Property-tax plan – It has taken almost two years, but Kansas Gov. Sam Brownback finally has offered an economic idea we can support. The Property Tax Transparency Act would require property-tax mill levies to be automatically lowered as property valuations go up. Presuming this bill is passed, governments that desire increased revenue will be required to take a public vote. No longer would officials be able to hoodwink the public into believing costs are being controlled when in fact they are not.

Hays Daily News

Gov. Sam Brownback and fellow Republicans in the Legislature finally are setting their sights on taxes that really frustrate Kansans – property taxes. And they are doing so by trying to control a persistent problem – local property taxes that automatically rise because market-based property valuations escalate. Given the likelihood that Brownback’s income-tax cuts will put pressure on property taxes in the years to come, the property-tax lid plan comes at a good time.

Hutchinson News

Gov. Sam Brownback and Republican lawmakers, having lowered state income taxes further than was prudent, now think it’s necessary to protect Kansans from their local governments. We’d rather the party of small government would resist the urge to meddle in local governments.

Manhattan Mercury

Bully politics – Anonymous big money has entered the local race for the Kansas Senate again, sending those insulting, misleading mailers to voters. One, from the Kansas Chamber PAC, claims “There’s nothing moderate about (Democrat) Tom Hawk.” That tells us these shadowy donors know voters are looking for a moderate, and that they believe enough voters are ignorant enough of the facts that they will be swayed to vote against him on the strength of this distorted spin. But no matter who wins, the chamber figures it’s buying leverage in Kansas politics that most voters do not enjoy. Bully politics – a gift of the Citizens United decision.

Clay Center Dispatch

Kobach – A Topeka activist, Sonny Scroggins, has launched a recall petition against Secretary of State Kris Kobach, claiming in part that his immigration work prevents him from fulfilling his duties. We have doubts about Scroggins’ effort. Recalls are difficult to accomplish under the most egregious of circumstances. And given that nearly everything Kobach undertakes is controversial, many Kansans might prefer that he spend his time out of state.

Kansas City Star

Dress code – Topeka Unified School District deserves credit for initiating some standards of dress for teachers, but it is incredulous that the district had to do so. Professionals should know without being told what is and isn’t acceptable attire for the workplace.

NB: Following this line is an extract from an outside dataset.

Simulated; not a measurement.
{"formula": "C13H9IN2O6", "space_group": "P-1", "property": "band gap", "method": {"name": "HSE06, without phonons or spin–orbit coupling, but for the values that name the coupling", "program": "dft", "known_error": ""}, "notes": ["HSE06's band edges were sought on its k-mesh, at points where the ground state's bands lie at or near their edges, and where its own levels pointed to a narrower gap. So a place that symmetry doesn't fix is usually taken from those bands, and is only rough.", "The change that spin–orbit coupling makes to the gap is from HSE06 made self-consistent with it.", "Coordinates of k are in the reciprocal axes of the conventional cell."], "values": {"band_gap_eV": 3.08, "gap_type": "indirect", "valence_top_at": "zone-boundary point k = (0.5, 0.5, 0)", "conduction_bottom_at": "near k = (−0.02, 0.34, 0.32)", "least_direct_gap_eV": 3.12, "least_direct_gap_at": "zone-boundary point k = (0, 0, 0.5)", "band_gap_with_spin_orbit_eV": 2.98, "gap_type_with_spin_orbit": "direct, or nearly so", "least_direct_gap_with_spin_orbit_eV": 2.98}, "structure": {"cell": {"a": 7.909, "b": 8.318, "c": 11.524, "alpha": 89.35, "beta": 74.42, "gamma": 63.98}, "sites": [["C", "2i", 0.0013, 0.4315, 0.2985], ["C", "2i", 0.0071, 0.4493, 0.8015], ["C", "2i", 0.018, 0.2287, 0.9878], ["C", "2i", 0.0493, 0.9859, 0.697], ["C", "2i", 0.1285, 0.1193, 0.5185], ["C", "2i", 0.1367, 0.8676, 0.2666], ["C", "2i", 0.1497, 0.6138, 0.008], ["C", "2i", 0.1591, 0.5022, 0.0988], ["C", "2i", 0.1779, 0.2927, 0.7964], ["C", "2i", 0.1846, 0.9806, 0.5891], ["C", "2i", 0.1841, 0.1827, 0.8892], ["C", "2i", 0.1843, 0.7305, 0.3392], ["C", "2i", 0.3659, 0.0146, 0.8858], ["H", "2i", 0.0226, 0.1438, 0.0598], ["H", "2i", 0.0895, 0.8759, 0.7514], ["H", "2i", 0.0895, 0.6413, 0.505], ["H", "2i", 0.2198, 0.1244, 0.4313], ["H", "2i", 0.244, 0.8595, 0.1826], ["H", "2i", 0.293, 0.3794, 0.0911], ["H", "2i", 0.3075, 0.2563, 0.7197], ["H", "2i", 0.3256, 0.6119, 0.3161], ["H", "2i", 0.3649, 0.1221, 0.2138], ["O", "2i", 0.1334, 0.5044, 0.6015], ["O", "2i", 0.142, 0.2761, 0.2776], ["O", "2i", 0.3068, 0.6461, 0.8152], ["O", "2i", 0.3728, 0.9112, 0.962], ["O", "2i", 0.4695, 0.4207, 0.9007], ["O", "2i", 0.4851, 0.0076, 0.2095], ["N", "2i", 0.0523, 0.7422, 0.4442], ["N", "2i", 0.3212, 0.5572, 0.9009], ["I", "2i", 0.467, 0.7668, 0.5242]], "relaxed_in": "r²SCAN+rVV10", "starting_structure": "a measured one from the Crystallography Open Database"}, "ground_state": {"method": "r²SCAN+rVV10", "program": "dft", "energy_above_hull_meV_per_atom": 330, "band_gap_eV": 2.26, "band_gap_with_spin_orbit_eV": 2.16, "magnetic_order": "none"}, "run_times": {"this_property": ["HSE06 single point with band energies, 2 runs (62 atoms): 41 s (8 k-points, bands at 2 k-points) and 66 s (18 k-points, bands at 7 k-points) on 32 vCPUs (Intel Xeon).", "HSE06+SOC single point with band energies (62 atoms, 8 k-points, bands at 2 k-points): 2.4 min on 32 vCPUs (AMD EPYC).", "Together these used 2.2 vCPU-hours."]}}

That the district had to negotiate with teachers to get all of them into proper dress is disturbing. Even more disturbing is the fact the district provided a $150 bonus to each teacher to help them transition “to a business casual daily dress standard.”

Topeka Capital-Journal

Deer danger – A national ranking of states where drivers are most likely to hit a deer saw Kansas jump six spots in the past year, from 25th to 19th. The report from State Farm listed the odds of a motorist in Kansas hitting a deer in the next 12 months at 1 in 128, worse than last year’s 1 in 164 – even though drought has reduced the deer herd in the state. Such a troubling trend points to a need for Kansas lawmakers and other officials to pursue more strategies to cull the deer population.